On January 1, Hungary’s new constitution was passed—one that many say removes a system of checks and balances on the central government and also endangers constitutional rights.
One of these violations of constitutional rights was a withdrawal of official recognition for over 300 religious denominations that exist in Hungary. In fact, only 14 organizations—3 Jewish and the rest Christian—were granted official status (you can read the full list here, on page 17). This means that all other religions, including Islam, Buddhism, Hinduism, and many other Jewish and Christian denominations have lost their tax exemptions and state subsidies.
In response to the international backlash to this new law, the Hungarian government has clarified that Hungarians are free to practice whatever religion they so choose, even if that religion is not officially recognized. But as this open letter to the Human Rights Commissioners of the European Commission and the Council of Europe, written by Hungarian politicians and journalists points out, the law does impinge upon these now unofficial religions’ social work.
As they write,
Not only were these communities pushed into a pariah status overnight, but all of their social, healthcare and educational services were stripped of their lawful subsidies.
Many of the now de-registered churches have been leaders in social services for the homeless, the elderly and the poor. They have provided assistance for tens of thousands of persons in need, including Roma, inmates, children and young people. Withdrawing their subsidies leads the way to a social disaster.
Several of the cast-out churches have been running successful middle and higher education schools which now will be denied accreditation.
This unabashed violation of freedom and equality of religions is paired with an open about-face from the separation of religious and political institutions that was achieved in our democratic transition twenty years ago.
What I haven’t been able to find so far is exactly why Hungary has eliminated the recognition of these religions, Buddhism among them. Is it a purely financial matter or something more sinister?
Such limitations run as interesting counterpoints to nearby countries who have recently recognized some dubious new religions. This week, for instance, Sweden recognized copying and file sharing as an official religion. And about two weeks ago, the Czech Republic made headlines for the 15,000 Czechs who answered “Jedi Knight” as their religion on the latest census forms.

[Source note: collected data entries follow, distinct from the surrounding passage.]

Mg 0.064 9.247 -3.264
Mg 0.28 13.122 -3.336
S 4.763 2.067 -3.192
S 4.535 5.597 -3.231
S 4.536 9.232 -3.23
S 4.756 12.765 -3.192
S 1.537 3.66 -2.161
Mg 6.026 7.413 -2.187
S 1.537 11.165 -2.162
Mg 6.009 3.822 -2.133
S 1.513 7.413 -2.145
Mg 6.008 11.009 -2.135
Mg 3.061 1.744 -1.327
Mg 3.063 13.079 -1.323
Mg 3.073 5.537 -1.127
Mg 3.072 9.29 -1.127
S 7.442 5.512 -0.995
S 4.481 3.622 -0.077
Mg 0.015 3.685 -0.024
In 0.019 7.414 -0.034
S 4.517 7.414 -0.045
Mg 0.014 11.143 -0.024
In 8.758 7.415 0.411
S 1.527 5.563 1.016
S 1.526 9.265 1.016
Mg 5.97 5.489 1.057
S 1.481 1.906 1.191
S 1.478 12.919 1.197
Mg 3.168 7.415 2.154
Se 1.608 3.802 4.307
S 1.589 7.414 4.259
Se 5.466 7.432 5.046

Se in place of one Mg atom (In2Li2Mg27S30Se3, charge +2), relaxed in r2SCAN:
64
Lattice="6.0348 0 -8.5448 -3.0328 7.4107 -8.5452 3.0328 7.4107 8.5452" pbc="T T T"
Mg 2.953 7.397 -10.735
S 4.505 5.561 -9.626
S 4.492 9.298 -9.648
Mg 6.018 3.704 -8.578
S 1.493 7.426 -8.552
In 6.012 7.424 -8.566
S 1.479 11.115 -8.503
Mg 2.976 5.547 -7.473
S -1.503 9.254 -7.498
Mg 3.014 9.256 -7.508
S 4.513 7.436 -6.463
Mg 0.119 3.704 -6.391
S 4.533 3.705 -6.437
Mg -0.015 7.338 -6.42
S 4.484 11.115 -6.438
Se 0.097 11.116 -6.28
Mg 5.946 1.781 -5.369
S 1.517 5.584 -5.362
Mg 5.946 5.628 -5.369
S 1.401 9.386 -5.381
S 1.4 12.843 -5.382
Mg 5.982 9.24 -5.333
Mg 5.982 12.991 -5.333
Mg 3.012 3.705 -4.291
S -1.521 7.428 -4.293
Se 7.541 11.115 -4.287
Li 3.151 0.18 -4.184
Li 3.152 7.227 -4.183
Mg 3.102 11.116 -4.21
S 4.579 1.909 -3.185
S 4.579 5.5 -3.185
Mg 0.04 5.579 -3.243
S 4.499 9.25 -3.22
S 4.498 12.983 -3.221
Mg 0.021 9.193 -3.148
Mg 5.986 7.422 -2.19
S 1.49 11.115 -2.152
Mg 5.921 11.116 -2.172
S 1.516 3.705 -2.133
Mg 5.904 3.705 -2.058
S 1.486 7.414 -2.121
Mg 3.028 1.849 -1.109
S 7.525 5.521 -1.103
Mg 3.028 5.56 -1.109
Mg 3.044 9.271 -1.102
S 7.537 9.257 -1.081
Mg 3.044 12.959 -1.101
S 4.526 7.394 -0.007
In 9.045 7.396 -0.021
Mg 0.005 11.115 0
S 4.523 11.115 -0.021
S 1.528 5.567 1.046
Mg 6.047 5.564 1.038
S 1.501 9.28 1.046
S 1.5 12.952 1.045
Mg 6.009 9.273 1.072
S 7.547 7.384 2.081
Mg 3.018 7.481 2.126
S 4.552 9.235 3.184
Se 1.562 3.705 4.191
S 1.512 7.392 4.252
Mg 3.073 9.241 5.302
Mg 3.053 5.627 5.396
S 4.519 7.406 6.425

Se in place of one Mg atom (In2Li2Mg27S30Se3, charge -2), relaxed in r2SCAN:
64
Lattice="6.0348 0 -8.5448 -3.0328 7.4107 -8.5452 3.0328 7.4107 8.5452" pbc="T T T"
S 1.523 7.379 -14.933
Mg 2.979 5.598 -13.846
S 1.492 5.565 -11.744
S 1.526 9.267 -11.708
Mg 2.913 7.517 -10.754
S -1.471 7.368 -10.664
Mg 0.038 5.563 -9.621
S 4.517 6.032 -9.637
S 4.534 9.334 -9.597
S 4.532 12.874 -9.599
Se 4.763 3.657 -9.408
S 1.506 7.407 -8.526
S 1.522 11.108 -8.516
Mg 6.032 11.106 -8.546
In -2.884 7.354 -8.449
Mg 3.069 1.903 -7.449
Mg 3.064 5.502 -7.444
S -1.428 9.2 -7.421
Mg 3.011 9.248 -7.445
Mg 3.011 12.972 -7.447
Mg 0.162 3.695 -6.353
Mg 0.067 7.445 -6.357
S 4.555 7.429 -6.388
Mg 0.072 11.109 -6.415
S 4.543 11.108 -6.393
S 4.444 3.701 -6.202
Mg 6.003 1.857 -5.367
Mg 6.005 5.539 -5.367
S 1.499 5.588 -5.369
Mg 6.014 9.209 -5.302
S 1.537 9.289 -5.338
S 1.535 12.928 -5.34
Li 3.023 0.018 -4.279
S -1.497 7.416 -4.283
Li 3.024 7.371 -4.277
Se -1.479 11.108 -4.259
Mg 2.998 11.11 -4.289
Mg 3.029 3.695 -4.248
Mg 0.097 1.845 -3.167
S 4.555 5.536 -3.165
Mg 0.095 5.554 -3.172
Mg 0.062 9.214 -3.208
S 4.527 9.244 -3.197
Mg 0.061 13.005 -3.208
S 1.663 3.698 -2.256
Mg 5.76 11.114 -2.265
Mg 5.933 7.285 -2.218
Mg 5.969 3.696 -2.124
S 1.557 7.436 -2.118
S 1.547 11.108 -2.114
Mg 3.018 1.888 -1.069
Mg 3.017 5.507 -1.067
S 7.559 8.731 -1.098
Mg 3.069 9.243 -1.074
S 4.539 7.399 0.018
S 4.475 11.111 0.031
In 0.136 7.441 0.089
S 1.604 5.604 1.122
S 1.539 9.308 1.085
S 1.542 12.903 1.089
Mg 3.096 7.361 2.184
S 4.534 9.217 3.174
Se 1.542 11.108 4.224
S 1.534 7.387 4.258

Se in place of one Mg atom (In2Li2Mg27S30Se3, charge -4), relaxed in r2SCAN:
64
Lattice="6.0348 0 -8.5448 -3.0328 7.4107 -8.5452 3.0328 7.4107 8.5452" pbc="T T T"
S 1.417 7.394 -14.756
Mg 2.981 5.62 -13.879
Se 4.501 3.725 -12.829
Li 0.09 7.344 -12.767
S 1.567 9.294 -11.709
S -1.327 7.364 -10.857
Mg 2.963 7.454 -10.714
S 4.398 5.729 -9.664
S 4.44 12.838 -9.661
Mg -0.007 5.601 -9.61
S 4.546 9.316 -9.574
S 1.401 3.798 -8.531
In 6.035 7.341 -8.535
S 1.523 7.445 -8.53
S 1.543 11.13 -8.512
Mg 6.03 11.165 -8.53
Mg 3.017 5.532 -7.477
Mg 2.997 9.277 -7.436
S -1.245 9.254 -7.262
Mg 3.027 1.839 -7.194
S 4.482 3.711 -6.361
Mg 0.048 3.777 -6.41
S 4.537 7.418 -6.39
Mg 0.107 11.103 -6.39
S 4.522 11.118 -6.413
Mg 0.076 7.421 -6.335
Mg 6.05 1.837 -5.402
Mg 5.996 5.532 -5.389
S 1.511 5.587 -5.358
S 1.5 12.933 -5.353
S 1.587 9.293 -5.292
Mg 5.974 9.252 -5.307
Mg 3.107 3.744 -4.319
Li 3.013 7.425 -4.268
Mg 3.026 11.127 -4.259
S -1.477 7.412 -4.229
Se -1.485 11.135 -4.248
S 4.571 5.573 -3.232
Mg 0.061 9.236 -3.209
S 4.459 9.272 -3.238
S 4.562 12.911 -3.176
Mg 0.079 13.014 -3.158
Mg 0.061 5.544 -3.141
S 1.825 3.866 -2.254
Mg 5.957 7.281 -2.223
Mg 5.961 3.707 -2.124
S 1.516 7.444 -2.119
S 1.512 11.114 -2.106
Mg 5.925 11.121 -2.114
Se -0.339 2.755 -1.186
Mg 3.063 9.287 -1.077
Mg 2.986 1.891 -1.038
Mg 3.052 5.573 -1.024
S 6.773 9.134 -0.901
In 0.06 0.149 -0.019
S 4.44 7.367 0.028
S 1.554 5.599 1.145
Mg 6.074 5.601 1.094
S 1.492 9.282 1.075
S 1.545 12.875 1.131
Mg 3.026 7.363 2.153
S 4.466 9.307 3.143
S 1.53 7.432 4.308
Mg 3.201 9.115 5.177

Se in place of one Mg atom (In2Li2Mg27S30Se3, charge +1, atomic moments summing to 0.7 μB), loosely relaxed in r2SCAN:
64
Lattice="6.0348 0 -8.5448 -3.0328 7.4107 -8.5452 3.0328 7.4107 8.5452" pbc="T T T"
S 1.518 5.557 -11.725
Mg 2.953 7.401 -10.733
S 4.513 5.567 -9.618
S 4.499 9.285 -9.644
Mg 6.022 3.686 -8.571
S 1.494 7.426 -8.546
S 1.478 11.107 -8.507
Mg 2.976 5.549 -7.472
Mg 3.011 9.264 -7.504
S 4.506 7.437 -6.458
Mg 0.106 3.725 -6.4
S 4.532 3.71 -6.435
Mg -0.038 7.342 -6.432
S 4.495 11.109 -6.44
Se 0.09 11.042 -6.265
Mg 5.942 1.772 -5.381
S 1.507 1.894 -5.371
S 1.516 5.602 -5.361
Mg 5.962 5.627 -5.373
S 1.392 9.373 -5.388
Mg 5.98 9.241 -5.334
Mg 5.975 12.997 -5.334
Mg 3.007 3.705 -4.293
S -1.518 7.427 -4.289
S 7.539 7.403 -4.292
Se 7.541 11.12 -4.287
Li 3.071 0.097 -4.23
Li 3.142 7.243 -4.186
Mg 3.066 11.2 -4.24
S 4.562 1.893 -3.196
S 4.578 5.496 -3.189
Mg 0.04 5.581 -3.241
S 4.471 9.263 -3.242
Mg 0.025 9.198 -3.15
Mg 5.978 7.43 -2.199
Mg 5.923 11.093 -2.169
S 1.514 3.709 -2.129
Mg 5.895 3.685 -2.062
S 1.49 7.413 -2.131
S 1.495 11.111 -2.146
Mg 3.013 1.839 -1.105
S 7.526 5.518 -1.115
Mg 3.031 5.555 -1.093
Mg 3.045 9.272 -1.105
S 7.499 9.277 -1.111
Mg 3.042 12.964 -1.104
In 0.005 7.401 -0.003
S 4.526 7.403 -0.021
In 9.017 7.369 -0.039
Mg 0.006 11.11 -0.003
S 4.525 11.118 -0.018
S 1.422 1.731 0.985
S 1.51 9.26 1.05
S 1.531 5.56 1.052
Mg 6.003 5.572 1.11
Mg 6.01 9.27 1.075
S 1.515 12.907 1.055
S 7.538 7.382 2.082
Mg 3.087 7.436 2.17
S 4.651 5.703 3.286
Se 1.569 3.701 4.192
Mg 3.113 5.637 5.325
Mg 3.076 9.24 5.302
S 4.521 7.411 6.423

Se in place of one Mg atom (In2Li2Mg27S30Se3, charge -1, atomic moments summing to 0.7 μB), relaxed in r2SCAN:
64
Lattice="6.0348 0 -8.5448 -3.0328 7.4107 -8.5452 3.0328 7.4107 8.5452" pbc="T T T"
Mg 2.979 5.58 -13.835
Li -0.001 7.401 -12.815
S 1.507 5.558 -11.73
Mg 2.904 7.522 -10.764
S -1.476 7.36 -10.655
Mg 0.046 5.549 -9.624
S 4.539 6.022 -9.601
S 4.528 9.33 -9.6
S 4.528 12.884 -9.601
Se 4.868 3.687 -9.342
S 1.509 3.696 -8.522
S 1.508 7.416 -8.538
S 1.506 11.107 -8.531
Mg 6.03 11.107 -8.547
In -2.88 7.334 -8.445
Mg 3.002 5.598 -7.403
S -1.434 9.193 -7.426
Mg 3.008 9.264 -7.445
Mg 3.009 12.95 -7.445
Mg 0.152 3.697 -6.358
S 4.563 7.438 -6.389
Mg 0.058 7.459 -6.362
Mg 0.074 11.107 -6.415
S 4.552 11.106 -6.392
S 4.562 14.776 -6.39
S 4.433 3.696 -6.331
Mg 6.005 1.853 -5.387
Mg 6.006 5.539 -5.387
S 1.496 5.587 -5.37
Mg 6.014 9.222 -5.29
S 1.536 9.286 -5.337
S 1.536 12.928 -5.338
Mg 3.013 3.696 -4.281
S -1.501 7.413 -4.27
Li 3.031 7.4 -4.27
Se -1.498 11.107 -4.273
Mg 3.003 11.108 -4.284
Se -1.483 3.697 -4.244
S 4.535 1.874 -3.194
S 4.534 5.518 -3.195
Mg 0.114 5.627 -3.229
Mg 0.062 9.229 -3.209
S 4.541 9.248 -3.184
Mg 0.063 12.985 -3.209
S 1.586 3.696 -2.255
Mg 5.934 7.282 -2.221
Mg 5.786 11.11 -2.234
Mg 5.961 3.696 -2.133
S 1.555 7.443 -2.109
S 1.549 11.107 -2.106
Mg 3.002 1.891 -1.072
Mg 3.002 5.501 -1.071
S 7.575 8.775 -1.056
Mg 3.079 9.253 -1.078
S 4.542 7.387 0.007
In 0.148 7.467 0.097
S 1.599 5.611 1.119
Mg 6.034 9.205 1.144
S 1.558 9.322 1.098
S 1.559 12.891 1.099
Mg 3.09 7.345 2.182
S 4.529 9.217 3.175
S 1.533 7.389 4.276
Mg 3.149 9.177 5.313

Se in place of one Mg atom (In2Li2Mg27S30Se3, charge -3, atomic moments summing to 0.6 μB), relaxed in r2SCAN:
64
Lattice="6.0348 0 -8.5448 -3.0328 7.4107 -8.5452 3.0328 7.4107 8.5452" pbc="T T T"
S 1.483 7.414 -14.874
Mg 2.981 5.618 -13.869
Se 4.504 3.718 -12.81
Li 0.079 7.369 -12.784
S 1.571 9.278 -11.712
S -1.378 7.36 -10.769
Mg 2.974 7.442 -10.71
S 4.398 5.697 -9.669
Mg 0.006 5.59 -9.615
S 4.541 9.32 -9.578
S 4.493 12.928 -9.625
S 1.391 3.788 -8.517
In 6.026 7.326 -8.541
S 1.529 7.437 -8.532
S 1.558 11.13 -8.512
Mg 6.031 11.155 -8.533
Mg 3.024 5.526 -7.476
Mg 3.003 9.273 -7.435
S -1.25 9.192 -7.274
Mg 2.989 1.876 -7.218
S 4.483 3.707 -6.358
Mg 0.035 3.775 -6.402
S 4.547 7.416 -6.409
Mg 0.098 11.109 -6.4
S 4.526 11.13 -6.414
Mg 0.104 7.403 -6.318
Mg 6.049 1.85 -5.378
Mg 5.993 5.53 -5.385
S 1.513 5.568 -5.35
S 1.572 9.3 -5.303
Mg 5.969 9.253 -5.309
S 1.512 12.95 -5.348
Mg 3.11 3.729 -4.309
Li 3.007 7.42 -4.269
Mg 3.017 11.127 -4.266
S -1.481 7.409 -4.233
S 7.559 7.43 -4.24
Se -1.48 11.133 -4.244
S 4.574 5.564 -3.223
Mg 0.062 9.231 -3.207
S 4.444 9.272 -3.241
S 4.54 12.934 -3.194
Mg 0.079 13.008 -3.173
Mg 0.068 5.541 -3.137
S 1.831 3.847 -2.235
Mg 5.935 7.299 -2.238
Mg 5.975 3.724 -2.122
S 1.503 7.436 -2.099
S 1.509 11.118 -2.107
Mg 5.885 11.125 -2.124
Se -0.306 2.7 -1.151
Mg 3.048 9.281 -1.075
Mg 3.043 1.891 -1.049
Mg 3.053 5.572 -1.021
S 6.76 9.14 -0.912
In 0.105 0.177 -0.005
S 4.437 7.371 0.026
S 1.552 5.601 1.146
Mg 6.058 5.601 1.093
S 1.492 9.279 1.082
S 1.513 12.932 1.099
Mg 3.026 7.366 2.151
S 4.478 9.292 3.162
Mg 3.17 9.121 5.166

Se in place of one In atom (InLi2Mg28S30Se3, charge +1), relaxed in r2SCAN:
64
Lattice="6.0348 0 -8.5448 -3.0328 7.4107 -8.5452 3.0328 7.4107 8.5452" pbc="T T T"
Se 4.517 3.706 -12.814
S 4.508 7.413 -12.805
Mg 2.95 7.415 -10.716
S -1.576 7.414 -10.585
S 4.597 1.789 -9.605
S 4.496 5.54 -9.611
Mg 0.012 5.555 -9.64
S 4.496 9.287 -9.612
Se 6.028 0.009 -8.542
S 1.501 3.708 -8.548
S 1.483 7.413 -8.544
In 6.033 7.414 -8.547
Mg 2.982 1.863 -7.45
S -1.592 5.619 -7.48
Mg 2.984 5.561 -7.447
Mg 2.983 9.266 -7.448
S 4.557 7.413 -6.461
Mg 0.144 3.643 -6.365
S 4.519 3.705 -6.433
S 4.519 11.121 -6.431
Mg 0.151 11.194 -6.361
Mg 0.045 7.411 -6.348
S 1.491 5.54 -5.364
S 1.487 9.288 -5.366
S 1.534 1.835 -5.336
Mg 5.978 1.827 -5.313
Mg 5.988 5.59 -5.326
Mg 5.988 9.235 -5.325
S 1.538 12.998 -5.333
Mg 5.98 12.999 -5.314
Li 3.003 0.008 -4.256
Mg 3.016 3.711 -4.274
Li 3.016 7.413 -4.274
Mg 3.016 11.116 -4.274
Mg 0.056 1.824 -3.234
S 4.497 1.833 -3.214
S 4.542 5.54 -3.181
Mg 0.045 5.591 -3.22
Mg 0.045 9.234 -3.22
S 4.543 9.287 -3.18
S 4.494 12.999 -3.215
Mg 5.885 3.64 -2.182
Mg 5.987 7.411 -2.2
Mg 5.878 11.195 -2.187
S 1.513 3.705 -2.115
S 1.477 7.412 -2.086
S 1.512 11.121 -2.116
Mg 3.048 1.861 -1.096
Mg 3.048 5.559 -1.099
S 7.623 5.621 -1.063
Mg 3.047 9.266 -1.099
Mg 0 3.725 -0.001
S 4.531 3.708 0
S 4.548 7.414 -0.004
Mg -0.001 11.104 -0.001
S 1.436 1.789 1.059
S 1.535 5.54 1.066
Mg 6.018 5.553 1.092
S 1.534 9.285 1.064
S 7.613 7.414 2.031
Mg 3.082 7.414 2.169
Se 1.516 3.707 4.272
S 1.523 7.413 4.257
Mg 3.087 5.591 5.314

Li in place of one S atom (In2Li3Mg28S29Se2, charge +1), loosely relaxed in r2SCAN:
64
Lattice="6.0348 0 -8.5448 -3.0328 7.4107 -8.5452 3.0328 7.4107 8.5452" pbc="T T T"
Mg 2.941 7.393 -10.748
S 4.479 5.606 -9.684
S 4.483 9.251 -9.681
S 4.502 1.882 -9.633
Mg 5.891 3.804 -8.662
S 1.454 7.394 -8.567
Mg 5.993 11.183 -8.608
In -2.486 8.066 -8.149
Mg 2.989 5.515 -7.508
Mg 2.953 9.26 -7.511
S 4.52 3.675 -6.495
S 4.514 7.399 -6.509
S 4.473 11.087 -6.473
Mg 0.076 3.66 -6.434
Mg 0.213 7.022 -6.43
Li -0.96 9.224 -5.901
S 1.331 9.269 -5.51
S 1.513 1.866 -5.367
Mg 5.946 5.6 -5.367
Mg 5.963 9.229 -5.356
Mg 5.949 12.966 -5.408
S 1.578 5.455 -5.324
Mg 5.593 1.793 -5.22
S -1.539 7.447 -4.441
Li 3.074 7.358 -4.258
S 7.531 7.389 -4.326
Mg 3.04 11.137 -4.293
Li 2.974 0.009 -4.212
Mg 2.989 3.677 -4.248
S 4.511 5.526 -3.242
Mg 0.035 5.551 -3.25
Mg 0.047 9.241 -3.204
S 4.497 9.245 -3.241
S 4.546 12.963 -3.221
S 4.496 1.876 -3.134
Mg 5.956 3.757 -2.152
S 1.45 7.392 -2.154
Mg 6.043 7.373 -2.167
S 1.486 11.098 -2.198
Mg 5.93 11.072 -2.184
S 1.478 3.666 -2.078
S 1.454 0.018 -2.042
Mg 3.048 1.835 -1.161
S 7.471 5.453 -1.167
Mg 3.031 5.552 -1.153
Mg 2.998 12.95 -1.157
Mg 3.037 9.261 -1.141
S 4.45 3.681 -0.015
In -0.011 7.441 -0.036
S 4.49 7.391 -0.04
S 4.515 11.113 -0.04
S 1.489 5.505 1.012
Mg 6.091 5.593 0.986
Mg 5.994 9.228 1.019
S 1.492 9.263 1.013
S 1.536 12.926 1.036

In another piece of news that challenges traditional concepts of religion, an article on The Buddhist Channel caught my eye last week: “The Real Buddha Bar, Tended by Tokyo Monks.” Some Japanese monks, it seems, have opened a bar—ironically, called Vow’s Bar.
From the article:
A pair of younger monks—conspicuous with their shaved heads, bare feet and religious garb—man the bar. For a non-Buddhist American like me, they shake up an order of the house specialty, shakunetsu jigoku, or “Burning Hell,” and boy, they’re not kidding.
Serving cocktails aside, the bar has turned into a place for Japanese laypeople to seek advice from the monks, who “say they are asked about everything from wayward boyfriends to office politics.”
The bar is part of a movement, the monks say, to get out of the temples and connect with everyday Buddhists— to once again put Buddhism in the center of community life. What does everyone think about this: clever way to renew interest in Buddhism or an encouragement that runs counter to the fifth precept?
One thing that all these countries make clear is that the ways religion is recognized and practiced in the modern world are continuing to change. I’m just not sure if it’s for the better or for the worse.